Despite what I now know to be a constructed landscape, the creation of which has contributed to sweeping declines in biodiversity, the rolling patchwork farmland of the Marlborough downs shaped my understanding and appreciation of nature. It was evident that everything had a place. The badger in its sett, buzzard in its tree, bumblebee in its meadow. Each animal played its part and made the landscape what it was; what I would now describe as delivering ecosystem function. This bucolic vision is obviously shrouded by childish misinterpretation, and by now a fair share of retrospective embellishment of memory, which adds to the poetry of it all, but doesn't detract from the fact that some of my most abiding memories relate to events where people intentionally damaged nature. I remember the hunts, the spraying of pesticide, corvid traps, poisoned badgers. 

Conserving nature is not just a question of morality, but a fundamental requirement; it's not hyperbolic to state that we are entirely dependent upon nature to survive, yet we consistently degrade it. As an ecologist I suppose it is therefore my role to counteract this as far as possible, either through enforcing the rules or educating those most likely to cause an impact.

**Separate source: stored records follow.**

Si 2.676 9.208 17.543
Si 3.953 21.571 17.476
Si 3.97 2.283 17.792
Si 5.409 11.869 17.887
Si 2.686 14.511 18.147
Si 1.171 5.074 18.162
Si 5.405 17.196 18.318
Si 2.639 20.003 18.598
Si 4.022 7.695 18.779
Si 2.541 0.854 18.994
Si 1.375 10.403 19.112
Si 5.268 3.526 19.301
Si 4.039 13.021 19.447
Si 6.739 15.702 19.609
Si 3.985 18.406 19.699
Si 2.53 6.099 19.774
Si 6.68 21.257 19.992
Si 5.474 8.912 20.315
Si 1.655 2.558 20.435
Si 3.418 4.132 20.708
Si 2.72 11.521 20.77
Si 5.436 14.22 20.938
Si 2.69 16.951 21.008
Si 5.352 19.659 21.055
Si 1.329 7.263 21.412
Si 4.842 0.398 21.85
Si 4.19 10.032 21.998
Si 6.8 12.769 22.313
Si 4.061 15.532 22.336
Si 0.413 2.425 22.419
Si 6.752 18.262 22.355
Si 3.951 20.914 22.398
Si 3.202 7.992 22.731
Si 4.27 4.146 22.919
Si 5.089 6.383 22.904
Si 3.003 0.134 23.327
Si 5.453 11.341 23.743
Si 2.736 14.14 23.716
Si 5.469 16.852 23.69
Si 2.763 19.47 23.714
Si 1.67 1.768 24.259
Si 2.362 8.22 24.885
Si 6.943 20.966 24.906
Si 4.191 18.257 25.036
Si 3.029 3.477 25.052
Si 6.004 6.637 25.059
Si 4.136 12.843 25.14
Si 6.875 15.582 25.07
Si 1.313 10.225 25.523
Si 0.217 0.652 25.783
Si 4.186 7.577 26.245
Si 1.604 4.926 26.328
Si 5.496 19.795 26.255
Si 2.759 17.045 26.397
Si 5.478 14.338 26.489
Si 4.257 2.259 26.747
Si 2.765 11.701 26.727
Si 5.503 9.184 27.271
Si 4.202 21.403 27.333
Si 6.915 18.592 27.631
Si 2.892 6.325 27.714
Si 4.178 15.847 27.805
Si 5.653 3.744 27.903
Si 6.879 13.2 28.011
Si 2.897 1.04 28.329
Si 4.095 10.627 28.412
Si 1.462 7.903 28.758
Si 2.807 20.182 28.765
Si 5.512 17.392 29.044
Si 4.264 5.167 29.205
Si 2.793 14.688 29.285
Si 1.504 2.541 29.484
Si 5.515 12.08 29.589
Si 6.919 21.761 29.878
Si 2.819 9.389 29.967
Si 4.195 18.978 30.212
Si 5.589 6.728 30.345
Si 6.92 16.232 30.498
Si 2.875 4.002 30.721
Si 4.173 13.564 30.825
Si 5.575 1.35 31.012
Si 1.42 10.877 31.123
Si 5.532 20.553 31.364
Si 4.198 8.224 31.518
Si 2.815 17.787 31.682
Si 1.5 5.532 31.885
Si 5.552 15.082 32
Si 4.204 2.814 32.261
Si 2.797 12.357 32.316
Si 1.462 0.16 32.532
Si 5.562 9.727 32.716
Si 6.909 19.34 32.838
Si 2.863 7.042 33.068
Si 4.213 16.618 33.166
Si 5.575 4.34 33.427
Si 6.903 13.881 33.5
Si 2.819 1.637 33.785
Si 4.152 11.221 33.874
Si 2.784 20.916 33.989
Si 1.505 8.559 34.252
Si 5.558 18.15 34.351
Si 4.214 5.861 34.611
Si 2.879 15.371 34.632
Si 1.461 3.158 34.996
Si 5.487 12.772 35.017
Si 4.153 0.41 35.295
Si 4.174 19.742 35.436
Si 2.867 10.061 35.477
Si 5.603 7.378 35.779
Si 6.971 16.864 35.762
Si 2.843 4.71 36.164
Si 4.184 14.299 36.284
Si 5.505 1.919 36.49
Si 6.853 11.618 36.499
Si 2.858 18.44 36.833
Si 5.49 21.148 36.804
Si 4.3 8.892 37.016
Si 1.52 6.287 37.366
Si 5.656 15.799 37.409
Si 4.181 3.487 37.673
Si 2.711 13.118 37.722
Si 1.343 0.652 38.033
Si 6.49 19.376 38.022
Si 5.646 10.495 38.166
Si 4.691 17.786 38.161
Si 2.897 7.836 38.609
Si 5.562 5.064 38.831
Si 2.714 2.252 39.122
Si 6.838 14.58 39.09
Si 3.887 11.721 39.184
Si 2.103 9.925 39.504
Si 3.051 21.67 40.036
Si 4.23 6.538 40.09
Si 4.784 13.788 40.082
Si 7.558 19.475 40.123
Si 3.292 15.495 40.222
Si 3.832 17.852 40.331
Si 1.265 3.716 40.382
Si 3.926 1.032 40.734
Si 3.297 4.671 40.988
Si 5.458 19.453 41.091
Si 4.869 21.581 41.539
Si 4.808 3.033 41.636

My work has several focuses. We are most often engaged to support new development schemes, identifying ecological constraints in relation to legal and planning policy compliance, and finding solutions which enable works to proceed whilst protecting and improving biodiversity.

This whole approach may be subject to change in coming years. The emergence of a concept known as Biodiversity Net Gain represents a potential tipping point. The idea, put forward in a consultation in late 2018, is that measurable gains in biodiversity (assessed using a metric which calculates the value of an area of habitat based on its type, condition and quality) are delivered on all new development schemes and enshrined in legislation. Time will tell as to how BNG is applied (I’m helping to write guidance on it and am still none the wiser myself), and importantly how effective BNG is in improving the state of nature in the UK, but it’s a good first step; albeit 60 years, thousands of hectares of irreplaceable habitat, and millions of birds, bats and invertebrates too late.

The end goal should be for nature to be seen as an asset, something to be valued, improved and protected, not an issue, something to be ‘dealt with’ in planning and kept away from where we live and work. I’d encourage everyone to do their part in helping to deliver this. Garden for wildlife, put up a bird box, lobby your local MP, or become an ecologist.